Even though the aim was to give greater protection to referees, conversations about the introduction of sin bins at the elite level will remain ongoing despite there being a sense that IFAB and FIFA could approve them at the AGM.

“The sin bin proposal definitely hasn’t gone further backwards,” Maxwell said. “It’s obviously been trialled widely in England and Wales and proved to be very successful.

“We’ve reviewed the protocol and updated the protocol so will assess how that works in that environment before we decide on what the next steps of those trials would be and if we start to take that further up the football pyramid.”

“There are two changes to the protocol for sin bins. At the moment, if you get a yellow card and 10 minutes off, it doesn’t count as a yellow card effectively from totting up,” explained Bullingham.

“So that’s been changed to simplify it. So now it’s the proper yellow card, and if you get a yellow card for a sin-bin and then another yellow card for something else you have that turned into a red card.

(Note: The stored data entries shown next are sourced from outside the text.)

silver(111) bonded to molybdenum monocarbide (101̄1) | ML-r2SCAN+rVV10 (remark: this method failed a lab check) | interfacial cleavage energy 2.33 J m-2
anti-Th3P4-type Gd₄Sb₃, (332) facet | ML-r2SCAN+rVV10 | γ_surf 1.16 J m-2
nickel lead sulfide (Ni₉Pb₆S₈) in P2/m | ML-r2SCAN+rVV10 | heat of formation -0.44 eV atom⁻¹
amorphous Ge22S67Te11 | ML-r2SCAN+D3 (remark: a learned potential made the glass) | estimated electronic gap not counting tail states 1.98 eV
KYIn₄Ge₂W₆O₃₀ in P1̄, Y-site Sm | ML-HSE06 (remark: further charges may be stable; 4f levels left out) | charge-state transition level (+/0) referenced to the VBM 0.77 eV
Ti6TaSnO in Pmn21, (100) surface | ML-r2SCAN | γ_surf 1.96 J m-2
silicon aluminum oxynitride glass (Si₀.₅₁Al₀.₄₉O₁.₀₈₈N₀.₄₄₄) | ML-r2SCAN (remark: a learned potential made the glass) | estimated band gap (tail states included) 3.57 eV
CaMnPt₂ intermetallic in Fm3̄m, (110) facet | ML-r2SCAN | work function φ 3.32 eV
lanthanum aluminum silicide (LaAl₃Si) in I4mm | ML-r2SCAN | plasma energy 5.05 eV
crystalline Ta3TiN4 on amorphous Al2O3 with 7 O/nm² between them | ML-r2SCAN (remark: a learned potential made the glass) | unrelaxed work of adhesion 3.86 J m-2
KNaSO₄ in P3m1, (0001) facet | ML-r2SCAN+rVV10 | γ_surf 0.47 J m-2
Sn–Te–Se glass (7 at.% Sn, 18 at.% Te and 75 at.% Se) | ML-r2SCAN (remark: a learned potential made the glass) | low-frequency dielectric constant 14.1
Ba₂SnTe₃F₂ in Pnma | ML-HSE06 | ion-clamped dielectric constant 5.94
LaZrSbO₆ in Pna2₁ | ML-r2SCAN | average linear thermal expansion coefficient at 300 K 5.1 ppm/K
potassium sodium erbium fluoride (K₂NaErF₆) in C2/c | ML-r2SCAN | ε(0) 7.3
lanthanum nitride (LaN₂) in C2/c, (111̄) facet | an ML model of the study of adsorption in HSE06+D4 (starting from r2SCAN's structures) | ΔE_ads of F (HSE06-D4) -1.86 eV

ML-DFT-r2SCAN gives the (001) face of orthorhombic Li2CrO4 (lithium chromate) (space group Pnma) (from the bulk band edges) an IP of 7.39 eV. ML-DFT-r2SCAN predicts that the triclinic Rb2Si4AgC4N7O3 (010) surface (space group P-1) (from the bulk band edges) has an IP of 5.19 eV. ML-DFT-HSE06 gives the tetragonal PbZr2TiO8 (110) surface (space group I-42m) (from the bulk band edges) an IP of 8.05 eV. ML-DFT-r2SCAN gives the (100) surface of Cs2SeO4 (space group Pnma) (from the bulk band edges) an IP of 6.04 eV.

Neural-network predictions for real and hypothetical materials (not calculations):

ML-r2SCAN run on largely disordered Ni3Zr/HfSiO4 stack, with 2 O/nm² at the interface (remark: a learned potential made the glass) finished: W_sep (unrelaxed) = 2.51 J m-2
ML-r2SCAN run on crystalline NbTaN2/HfSiO4 stack (remark: a learned potential made the glass) finished: W_sep (unrelaxed) = 0.75 J m-2
ML-r2SCAN run on Sr3Ir/SiO2 stack (remark: a learned potential made the glass) finished: W_sep (unrelaxed) = 2.38 J m-2
ML-r2SCAN run on crystalline ZnNbN2 on amorphous HfO2 with 7 O/nm² between them (remark: a learned potential made the glass) finished: W_sep (unrelaxed) = 4.10 J m-2
ML-r2SCAN run on crystalline W3RhN4/Al2O3 stack, with 4.5 O/nm² at the interface (remark: a learned potential made the glass) finished: W_sep (unrelaxed) = 3.19 J m-2
ML-r2SCAN run on SnAl on amorphous HfO2 (remark: a learned potential made the glass) finished: W_sep (unrelaxed) = 1.53 J m-2
ML-r2SCAN run on crystalline TaMnN2/HfO2 stack (remark: a learned potential made the glass) finished: W_sep (unrelaxed) = 2.15 J m-2
ML-r2SCAN run on largely disordered La3Hf/ZrO2 stack (remark: a learned potential made the glass) finished: W_sep (unrelaxed) = 4.37 J m-2
ML-r2SCAN run on Mn3Ta/ZrO2 stack, with 4.5 O/nm² at the interface (remark: a learned potential made the glass) finished: W_sep (unrelaxed) = 3.30 J m-2
ML-r2SCAN run on Hf3Ca/HfO2 stack (remark: a learned potential made the glass) finished: W_sep (unrelaxed) = 3.05 J m-2
ML-r2SCAN run on Ru3Ga/Al2O3 stack (remark: a learned potential made the glass) finished: W_sep (unrelaxed) = 1.19 J m-2
ML-r2SCAN run on crystalline W3YN4/Al2O3 stack, with 4.5 O/nm² at the interface (remark: a learned potential made the glass) finished: W_sep (unrelaxed) = 3.53 J m-2
ML-r2SCAN run on PtPd/ZrO2 stack (remark: a learned potential made the glass) finished: W_sep (unrelaxed) = 1.33 J m-2
ML-r2SCAN run on BiW/HfO2 stack (remark: a learned potential made the glass) finished: W_sep (unrelaxed) = 0.20 J m-2
ML-r2SCAN run on Sn3Si on amorphous Al2O3 (remark: a learned potential made the glass) finished: W_sep (unrelaxed) = 0.65 J m-2
ML-r2SCAN run on largely disordered PtTi/Al2O3 stack, with 4.5 O/nm² at the interface (remark: a learned potential made the glass) finished: W_sep (unrelaxed) = 3.17 J m-2
ML-r2SCAN run on MnMo/Al2O3 stack (remark: a learned potential made the glass) finished: W_sep (unrelaxed) = 2.36 J m-2
ML-r2SCAN run on Fe3Be/HfSiO4 stack (remark: a learned potential made the glass) finished: W_sep (unrelaxed) = 1.77 J m-2
ML-r2SCAN run on crystalline NbZr/Al2O3 stack (remark: a learned potential made the glass) finished: W_sep (unrelaxed) = 3.66 J m-2
ML-r2SCAN run on Be3Sc/ZrO2 stack (remark: a learned potential made the glass) finished: W_sep (unrelaxed) = 3.89 J m-2
ML-r2SCAN run on Ru3Sb on amorphous HfO2 (remark: a learned potential made the glass) finished: W_sep (unrelaxed) = 0.54 J m-2
ML-r2SCAN run on crystalline Ti3Si on amorphous ZrO2 (remark: a learned potential made the glass) finished: W_sep (unrelaxed) = 4.41 J m-2
ML-r2SCAN run on LuV/Al2O3 stack, with 7 O/nm² at the interface (remark: a learned potential made the glass) finished: W_sep (unrelaxed) = 2.84 J m-2
ML-r2SCAN run on crystalline TaSiC2/ZrO2 stack (remark: a learned potential made the glass) finished: W_sep (unrelaxed) = 1.97 J m-2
Estimates, from a fitted model

For each compound: ML-estimated out-of-plane lattice constant [Å]; ML-estimated melting point [K]
Hg$_2$Sn$_2$Sc (P4$_2$/mnm) 6.74, 844
AuK$_3$S$_2$ (R-3c) 13.48, 1003
Ni$_2$Ga$_2$Ce (P4/nmm) 9.09, 1295
In$_8$Ba$_8$O$_{23}$ (I4/mmm) 14.54, 1803
Zn$_3$Ga$_7$Yb (R-3c) 11.33, 838
Ba$_{0.73}$K$_{0.27}$Fe$_2$P$_2$ (I4/mmm) 13.38, 1563
Nb$_3$Mg$_2$Na$_2$O$_{10}$ (I4/mmm) 17.10, 1643
Tm1.92Tb0.08Ni1.78In (P4/mbm) 4.466, 1372
Au$_3$Ni$_5$ (P6$_3$/mcm) 7.80, 1377
BaY0.9Gd0.1Mn2O5 (P4/nmm) 8.24, 1930
Pt$_{17}$Nd$_2$ (P6$_3$/mmc) 5.55, 2066
Mn$_{0.7}$Cu$_{0.3}$SbF$_6$ (R-3) 16.58, 713
Bi$_5$TaPd$_3$ (P6$_3$/mcm) 8.52, 902
PdZn$_3$Sm$_4$Ba$_4$O$_{15}$ (P6$_3$mc) 6.07, 1779
CoFeNa$_2$O$_4$ (R-3m) 18.14, 1584
BiGa$_2$Sb$_3$O$_{12}$ (P6$_3$/m) 7.77, 1495
LaSb2IO4 (P4/mmm) 9.66, 1289
Fe$_{0.17}$Zr$_{0.4}$Sn$_{0.6}$Se$_2$ (P-3m1) 13.98, 1137
ZnSc$_2$Te$_4$ (I-4) 10.49, 1378
MnCo$_2$As$_{1.88}$V$_{0.12}$O$_8$ (R-3) 12.49, 1327
Co$_{10}$YGe$_2$ (I4/mmm) 7.02, 1476
CaCo$_{0.4675}$Ni$_{1.4025}$As$_2$ (I4/mmm) 11.29, 1358
YNa$_2$AgCl$_6$ (R-3) 19.56, 740
KFe$_{1.91}$Co$_{0.09}$As$_2$ (I4/mmm) 14.61, 1278
CrFeLa$_3$S$_7$ (P6$_3$) 6.36, 1715
KH$_3$C$_3$Sb$_3$FO$_3$ (R3m) 11.45, 633
Mn$_5$Sb$_6$H$_6$O$_{18}$ (P-3c1) 7.57, 957
RbTe3I6F (R-3) 14.18, 550
SbTlO$_2$ (R-3m) 11.29, 929
Nd4InSbSe9 (P4_32_12) 8.86, 1399
Sn$_3$CrLa (P6$_3$/mmc) 6.63, 1218
Cu$_2$ZnSn$_{0.64}$Ge$_{0.36}$Se$_4$ (I-4) 11.27, 1121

Estimates, from a fitted model

Columns: ML-estimated incompressibility [GPa]; ML-estimated Debye characteristic temperature [kelvin]
CrNbS4: 49.5 310
ScMoCo: 154 320
CoAgBi: 81 180
EuPGe3: 59 270
VGe2: 135 490
Na3NiF5.7O0.3: 45.7 380
AlH6N: 14.0 500
Cu3N0.88Pb0.12O0.396: 113 250
NbTiNi: 169 350
DyCd: 61 210
TbO3: 114 350
SmV3Na3Ni7O21: 109 470
ZnPO3: 90 430
LaBiS3: 60 240
Cd2N6: 38.6 240
Sc0.7Pt0.3F3.3: 34.9 310
Cr0.85Mn0.15B1.92 (space group P6/mmm, No. 191): 223 900
LaTa3AlAsO13: 148 410
LaSr0.52Ba0.48NiO4: 123 370
K2ZnI4: 10.8 110
Ga(ClO3)3: 21.6 270
Si2Al: 85 510
ScTe2: 47.1 220
Sr2CaNi2Bi2O8: 82 320
ZrCdO3: 159 430
Nb2GaB: 191 490
ScCr3B4O12: 198 770
La2SrAl2O7 (space group I4/mmm, No. 139): 160 560
Tb2Cu2Te5: 54 190
IrS2.87F0.13: 116 360
ZrBi2Se5 (space group P21/c, No. 14): 37.5 180
RhB2: 260 590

ML estimates for real and hypothetical materials

Calculations on La₃Cu₄Ag₈Sn₆ [I4̄m2, no. 119] with ML-r²SCAN yield an E_form of -0.31 eV per atom.

Calculations on FrNaTlCl3 [P21/m] with ML-r2SCAN+rVV10 yield an E_form of -1.81 eV per atom.

With ML-GGA-PBEsol, we obtain for ScFeSO₂ [P1̄, no. 2] an E_form of -2.07 eV per atom.

With ML-HSE, we obtain for SrLuAgS₃ [Cmcm, no. 63] an E_form of -1.76 eV per atom.

With ML-r2SCAN+rVV10, we obtain for SrNaInSe₃ [P2₁/m, no. 11] an E_form of -1.42 eV per atom.

Calculations on Ca6Fe6Si4Ge2N3 [C2/m] with ML-r²SCAN yield an E_form of -0.61 eV per atom.

Calculations on Rb₃LiMn₂Cl₈ [P3̄m1, no. 164] with ML-r2SCAN+U+rVV10 yield an E_form of -1.93 eV per atom.

With ML-r²SCAN, we obtain for Sr3Si2O7 [P21] an E_form of -3.27 eV per atom.

Calculations on NaAl₂(PO₄)₂(OH)·4H₂O [Pba2, no. 32] with ML-r2SCAN+rVV10 yield an E_form of -1.99 eV per atom.

With ML-r2SCAN+rVV10, we obtain for C₇H₅AuF₂O₃ [P2₁/c, no. 14] an E_form of -0.51 eV per atom.

Calculations on BaMg₂ZnIn [Imm2, no. 44] with ML-r²SCAN yield an E_form of -0.26 eV per atom.

Calculations on CsKBeI₄ [P2₁/m, no. 11] with ML-r2SCAN+rVV10 yield an E_form of -1.34 eV per atom.

With ML-r²SCAN, we obtain for Ca2PtPuO6 [C2/m] an E_form of -2.58 eV per atom.

With ML-r2SCAN+rVV10, we obtain for MnZn4SeS2O2 [I-4] an E_form of -1.19 eV per atom.

Calculations on Np₂TiGeBr₂O₁₄ [P2/c, no. 13] with ML-r2SCAN+rVV10 yield an E_form of -1.94 eV per atom.

With ML-r²SCAN, we obtain for BaLuAu₄ [F4̄3m, no. 216] an E_form of -0.62 eV per atom.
Neural-network predictions for possibly hypothetical materials.

Zn3Sn3Hg9Sb (space group Pmmm) was studied in ML-DFT-r2SCAN, where its ρλ equals 16.1 ×10⁻¹⁶ Ω m².
Within ML-DFT-r2SCAN, Sc2P3Zn (space group P63/mmc) is found to have a ρλ of 23.4 ×10⁻¹⁶ Ω m².
Within ML-DFT-r2SCAN, Nb4Ru5Pt (space group C2/m) is found to have a ρλ of 18.9 ×10⁻¹⁶ Ω m².
Within ML-DFT-r2SCAN, V5PdRu4 (space group P4/mmm) is found to have a ρλ of 10.4 ×10⁻¹⁶ Ω m².
Within ML-DFT-r2SCAN, Rh8Si3Te4Se (space group R-3m) is found to have a ρλ of 20.1 ×10⁻¹⁶ Ω m².
Ba2Ni2Ag (space group Immm) was studied in ML-DFT-r2SCAN, where its ρλ equals 23.5 ×10⁻¹⁶ Ω m².
Hf8IrRh8Au7 (space group Fmmm) was studied in ML-DFT-r2SCAN, where its ρλ equals 22.3 ×10⁻¹⁶ Ω m².
Ac3NbCu4Sn6Mo (space group C2/m) was studied in ML-DFT-r2SCAN, where its ρλ equals 36.9 ×10⁻¹⁶ Ω m².
La14Te5RuRhS5 (space group P312) was studied in ML-DFT-r2SCAN, where its ρλ equals 49.4 ×10⁻¹⁶ Ω m².
Within ML-DFT-r2SCAN, NbTa4Pd5 (space group P4/mmm) is found to have a ρλ of 8.6 ×10⁻¹⁶ Ω m².
Within ML-DFT-r2SCAN, Mg6PtIr (space group Amm2) is found to have a ρλ of 14.5 ×10⁻¹⁶ Ω m².
Mg5TiGa6 (space group Immm) was studied in ML-DFT-r2SCAN, where its ρλ equals 14.5 ×10⁻¹⁶ Ω m².
LaIn2As3 (space group Cmmm) was studied in ML-r2SCAN+rVV10, where its ρλ equals 55.5 ×10⁻¹⁶ Ω m².
PuNi3 (space group Cmce) was studied in ML-DFT-r2SCAN, where its ρλ equals 20.7 ×10⁻¹⁶ Ω m².
Within ML-DFT-r2SCAN, Y2Zr2Sn2N (space group I4/mmm) is found to have a ρλ of 21.8 ×10⁻¹⁶ Ω m².
Within ML-DFT-r2SCAN, NbZn2Cu5Sn2 (space group P4/mmm) is found to have a ρλ of 15.0 ×10⁻¹⁶ Ω m².
Within ML-DFT-r2SCAN, AlTaSn4 (space group I4/mcm) is found to have a ρλ of 16.3 ×10⁻¹⁶ Ω m².
Ca3Pd2Au2 (space group C2/m) was studied in ML-DFT-r2SCAN, where its ρλ equals 19.2 ×10⁻¹⁶ Ω m².
Within ML-r2SCAN+rVV10, Dy8As5P (space group I-4) is found to have a ρλ of 25.7 ×10⁻¹⁶ Ω m².
Within ML-DFT-r2SCAN, V2TaAg (space group P4/mmm) is found to have a ρλ of 16.7 ×10⁻¹⁶ Ω m².
Hf2InGa (space group P4/mmm) was studied in ML-DFT-r2SCAN, where its ρλ equals 11.2 ×10⁻¹⁶ Ω m².
MgPd5Al (space group P4/mmm) was studied in ML-DFT-r2SCAN, where its ρλ equals 12.5 ×10⁻¹⁶ Ω m².
Within ML-DFT-r2SCAN, BaSrMgSn (space group F-43m) is found to have a ρλ of 69 ×10⁻¹⁶ Ω m².
TiMg2Ga (space group P42/mmc) was studied in ML-DFT-r2SCAN, where its ρλ equals 19.5 ×10⁻¹⁶ Ω m².
Within ML-DFT-r2SCAN, YPd2Al2 (space group I4/mmm) is found to have a ρλ of 9.6 ×10⁻¹⁶ Ω m².
Mo2VIr (space group P42/mmc) was studied in ML-DFT-r2SCAN, where its ρλ equals 11.1 ×10⁻¹⁶ Ω m².
Pd7H3 (space group C2/m) was studied in ML-DFT-r2SCAN, where its ρλ equals 11.2 ×10⁻¹⁶ Ω m².
Ba8Mg2Sc3NiRh5 (space group P-3m1) was studied in ML-DFT-r2SCAN, where its ρλ equals 41.2 ×10⁻¹⁶ Ω m².
MgIrGe2 (space group Cmcm) was studied in ML-DFT-r2SCAN, where its ρλ equals 18.5 ×10⁻¹⁶ Ω m².
Y3Sc3CuZnAl (space group P-6) was studied in ML-DFT-r2SCAN, where its ρλ equals 29.9 ×10⁻¹⁶ Ω m².
Hf4MgN3 (space group I4/mmm) was studied in ML-DFT-r2SCAN, where its ρλ equals 19.0 ×10⁻¹⁶ Ω m².
SrLa7MnAg2 (space group I-4m2) was studied in ML-DFT-r2SCAN, where its ρλ equals 33.1 ×10⁻¹⁶ Ω m².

formula & space group & functional & remark & result \\
\hline
rhombohedral Ba3ZrF10 & R-3m, rhombohedral & ML-hybrid DFT (HSE06) & - & estimated band gap 8.4 eV \\
Cu3Sc4As8 & Imm2 & ML-r2SCAN+rVV10 & - & plasma frequency 4.7 eV \\
amorphous lanthanum tellurium oxide (Te/(La+Te) = 0.24) & - & ML-r2SCAN+rVV10 & a learned potential made the glass & formation energy -3.0 eV per atom \\
a-SiTiTaBaOx (Si:Ti:Ta:Ba = 68:15:12:5) & - & ML-r2SCAN with HSE06's shift & a learned potential made the glass; this method failed a lab check & estimated Tauc gap 4.8 eV \\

At the ML-r²SCAN+rVV10 level, CaScAgS3 (C2/m) shows a formation energy from the elements of -1.75 eV/atom.
According to ML-DFT-r2SCAN, Zr5Sn3Sb (No. 193) has a B0 of 113 GPa.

{"compound": "P63/mmc BN(0001) on P31c Si3N4(10-10)", "method": "ML-r²SCAN+rVV10 with HSE06 band edges", "band offset VBM(BN) − VBM(Si3N4) [eV]": -0.53}
{"compound": "F-43m YNiBi(110) on I4/mmm Bi2O2Se(103)", "method": "ML-r²SCAN+rVV10 with HSE06 band edges", "band offset VBM(YNiBi) − VBM(Bi2O2Se) [eV]": 1.48}
{"compound": "AlInN2(100) [wurtzite (11-20)]/NdOBr(001) stack, fit 2", "method": "ML-r²SCAN+rVV10 with HSE06 band edges", "remark": "4f levels left out", "band offset VBM(AlInN2) − VBM(NdOBr) [eV]": 2.23}
{"compound": "P212121 Ag2GeO3(001) on I-42d CuInS2(103)", "method": "ML-r²SCAN+rVV10 with HSE06 band edges", "band offset VBM(Ag2GeO3) − VBM(CuInS2) [eV]": -0.48}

# Values estimated by a neural network for real and hypothetical materials (not simulated directly)

TaSi2(0001) on TiSi2(010) [Cmcm] by ML-r²SCAN+rVV10 -> contact potential V_c -0.3 eV
P63/m Ti3Se4(10-10) on P-62m Pt2Ge(10-11) by ML-r²SCAN+rVV10 -> contact potential V_c -1.5 eV
TbTe(100) on La2BiO2(101) by ML-r²SCAN+rVV10 -> contact potential V_c 0.3 eV
TiC(100) on TaRu(101) by ML-r²SCAN+rVV10 -> contact potential V_c -0.1 eV
Hf(0001) on TbHg(111) by ML-r²SCAN+rVV10 -> contact potential V_c 1.0 eV
WTe2(001) on MgAu(110) by ML-r²SCAN+rVV10 -> contact potential V_c 0.4 eV
Ag3Sn(001) on LaCuO3(01-12) by ML-r²SCAN+rVV10 -> contact potential V_c -1.9 eV
α-W(110) on Ir3Si(101) by ML-r²SCAN+rVV10 -> contact potential V_c -0.2 eV
In(101) on TiAlN2(001) [rock salt (100)] by ML-r²SCAN+rVV10 -> contact potential V_c 2.3 eV
YGa2(10-11) on Ti2Se(010) by ML-r²SCAN+rVV10 -> contact potential V_c 0.4 eV
LaH2(111) on Ni3Se2(10-11) by ML-r²SCAN+rVV10 -> contact potential V_c -2.0 eV
Fm-3m Co2MnSi(110) on Fm-3m Co2MnAl(100) by ML-r²SCAN+rVV10 -> contact potential V_c 0.4 eV
C2/m Nb6C5(021) on P63/mmc Zn(0001) by ML-r²SCAN+rVV10 -> contact potential V_c -0.6 eV
TbZn(110) on Sn(101) by ML-r²SCAN+rVV10 -> contact potential V_c -0.6 eV
hexagonal Co(0001) on cubic La(110) by ML-r²SCAN+rVV10 -> contact potential V_c 2.1 eV
LaSe(100) on β-W(100) by ML-r²SCAN+rVV10 -> contact potential V_c -2.8 eV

Values estimated by a neural network for known or invented materials

[ML-r2SCAN] RbAgPa2S5 (rubidium silver protactinium sulfide) in I4/mcm, no. 140: mean atomic volume = 23.8 Å^3/atom
[ML-r2SCAN+rVV10] Mn2InBI6 in P21/m, no. 11: mean atomic volume = 34.7 Å^3/atom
Estimates, from a fitted model

For each compound: ML-estimated thermal conductivity [W/(m K)]; ML-estimated Debye temperature θ_D [K]
Mg2.96Zn0.04P2: 4.9 440
MnPO3: 3.7 469
Mg8Sn2.55Tl0.45Ge: 2.6 350
CaW4Nb8: 26 306
Sr0.31Cd0.69F2: 2.0 314
NaCd6Sn2P7: 1.6 240
Cd0.63Mn0.37Te: 1.5 157
BeSiP2: 65 657
HoFeAs: 2.8 296
OsRh8S8: 5.4 341
BaBeCu6S3O17: 1.9 388
BiN: 9 239
HfAl2P2: 18 412
TbAgSb: 2.6 232
monoclinic SrH4SO6 (No. 15): 1.1 343
Rb2Cu2S3O12: 2.1 305
NbCu3Se0.5S3.5: 2.8 288
TiPRh: 9 493
HMo2P3O12: 4.8 450
CrPtP: 4.6 297
Cu3SeS4: 9 297
Na4KPbBrCl6: 0.52 199
CuClSe: 1.2 194
KNd3SnS7: 0.9 258
rhombohedral ErBS3 (No. 167): 2.5 301
Na3Ni2Ag27Se17: 0.24 154
Eu3Cd7SiAs2P6: 1.8 246
GePtS4: 16 260
Sr4Mg5Si3As4P6: 2.3 343
Zr0.78Ru0.22CoSb: 4.4 351
Ag0.15Cu0.85BiS2: 0.44 218
Ni3Te4: 19 236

At the ML-r²SCAN level, Fr$_2$LiCrBr$_6$ in P3$_2$ shows a m$_h$* of 3.8 m0. According to ML-r²SCAN, BiPdSbO$_6$ in P$\bar{3}$1c has a m$_h$* of 1.42 m0.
Sc₂HfP₂ (No. 127) by ML-DFT-r2SCAN → plasma frequency ωp 2.85 eV
Hg₃Nb₁₃N₁₂ (No. 187) by ML-DFT-r2SCAN → plasma frequency ωp 2.92 eV
HfMg₂ScSi₄Ag₄ (No. 139) by ML-DFT-r2SCAN → plasma frequency ωp 3.69 eV
Nb₂IrAu (No. 26) by ML-DFT-r2SCAN → plasma frequency ωp 4.40 eV
PtAg₂Au (No. 12) by ML-DFT-r2SCAN → plasma frequency ωp 6.71 eV
Ba₂Pd₆OSb (No. 166) by ML-DFT-r2SCAN → plasma frequency ωp 2.29 eV
Th₂Au₃ (No. 13) by ML-DFT-r2SCAN → plasma frequency ωp 2.95 eV
Y₃Mg₃Pd₂Pt (No. 189) by ML-DFT-r2SCAN → plasma frequency ωp 3.44 eV
Ir₄Ga₂Mo (No. 36) by ML-DFT-r2SCAN → plasma frequency ωp 3.04 eV
Sr₃Pt₂ (No. 12) by ML-DFT-r2SCAN → unscreened plasma frequency ωp from the r²SCAN functional 2.40 eV
Cr₅MnIr₆ (No. 71) by ML-DFT-r2SCAN → plasma frequency ωp 3.86 eV
Ag₂Ga₃ (No. 43) by ML-DFT-r2SCAN → plasma frequency ωp 5.96 eV
Cu9ZnAl2 (P4/mmm) by ML-r2SCAN, from the Fermi surface → direction-averaged plasma frequency 8.20 eV
Ca₃Ag₄Sn₄ (No. 71) by ML-DFT-r2SCAN → plasma frequency ωp 3.96 eV
Sc4Ti2VRe2N3 (Amm2) by ML-DFT-r2SCAN → plasma frequency ωp 2.64 eV
TiAl₂Ra (No. 107) by ML-DFT-r2SCAN → plasma frequency ωp 2.22 eV
ZrTaV (No. 74) by ML-DFT-r2SCAN → plasma frequency ωp 2.93 eV
MgZr₈ (No. 10) by ML-DFT-r2SCAN → plasma frequency ωp 2.35 eV
La₂ZrRh₄Sb₃ (No. 115) by ML-DFT-r2SCAN → plasma frequency ωp 2.35 eV
Pt₃CuAg₂ (No. 166) by ML-DFT-r2SCAN → plasma frequency ωp 6.21 eV
Ti₄Al₅V₆S₅ (No. 12) by ML-r2SCAN, from the Fermi surface → direction-averaged plasma frequency 1.88 eV
Al₃Cu₇Sb₂Pt₁₆Rh₆ (No. 160) by ML-DFT-r2SCAN → plasma frequency ωp 3.44 eV
SrFe₂Sn₂ (No. 59) by ML-DFT-r2SCAN → plasma frequency ωp 2.16 eV
Ca₂Ho₂Bi₃Sb₃ (No. 38) by ML-DFT-r2SCAN → plasma frequency ωp 3.88 eV
Ni₃Sb₉Rh₃O (No. 164) by ML-DFT-r2SCAN → plasma frequency ωp 3.34 eV
Ta2TeB (P63/mmc) by ML-DFT-r2SCAN → plasma frequency ωp 4.51 eV
V₂NbFe₅Ta₂ (No. 127) by ML-DFT-r2SCAN → plasma frequency ωp 3.20 eV
Ti₂IrAg₂ (No. 139) by ML-DFT-r2SCAN → plasma frequency ωp 3.60 eV
Y₄PtMg₃ (No. 25) by ML-DFT-r2SCAN → plasma frequency ωp 2.86 eV
Zn5InSiNi (P4/mmm) by ML-DFT-r2SCAN → plasma frequency ωp 6.49 eV
Y₃O₂Bi (No. 194) by ML-DFT-r2SCAN → plasma frequency ωp 3.25 eV
SrAgAl (No. 187) by ML-DFT-r2SCAN → plasma frequency ωp 5.27 eV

“The other point is at the moment it’s 10 minutes off and the referee effectively has to keep looking at their watch for that period of time and call the player back on even if the play is continuing.

“We felt that wasn’t right for the referee. So now it will be effectively 10 minutes and then you wait for the next stoppage in play. We want to make sure we get the protocol right before we consider rolling it out into other places.”

How will other trials work?

When asked to explain how the time-wasting trial will work, Bullingham noted that they could be introduced at any level from League One down and that he wants to get supporters involved.

“The idea is (that) once the goalkeeper has got the ball under control, and the referee puts up his hand so that the five seconds gets counted down, you’ll see the crowd respond to that and the other players will,” he said.

“Then the protocols being discussed, in terms of how you give possession to the other team, are either a throw-in in line with the penalty spot or a corner.”

IFAB and FIFA held discussions regarding the punishment that is handed out for time-wasting, with the idea of a corner being awarded to the opposing team or a throw-in on the 18-yard line.

“There are pros and cons to both of them. They are still working that out.”

What about VAR?

Grafstrom said that extending the scope of VAR had not been discussed at the AGM, but did confirm that the Olympic football tournament will include referees announcing VAR decisions to supporters inside the stadium.

“We are very happy with the trials we have had so are extending it, and there is a lot of interest from competition organisers,” the FIFA general secretary said.

On a similar theme regarding improving communications in terms of VAR, Maxwell said he understands the frustration over long checks and fans not knowing what is happening.

“It’s far from ideal sometimes when checks require that time to get through,” Maxwell said.

“We need to work on opportunities to increase the engagement and understanding of why that’s happening. But again it’s a journey.”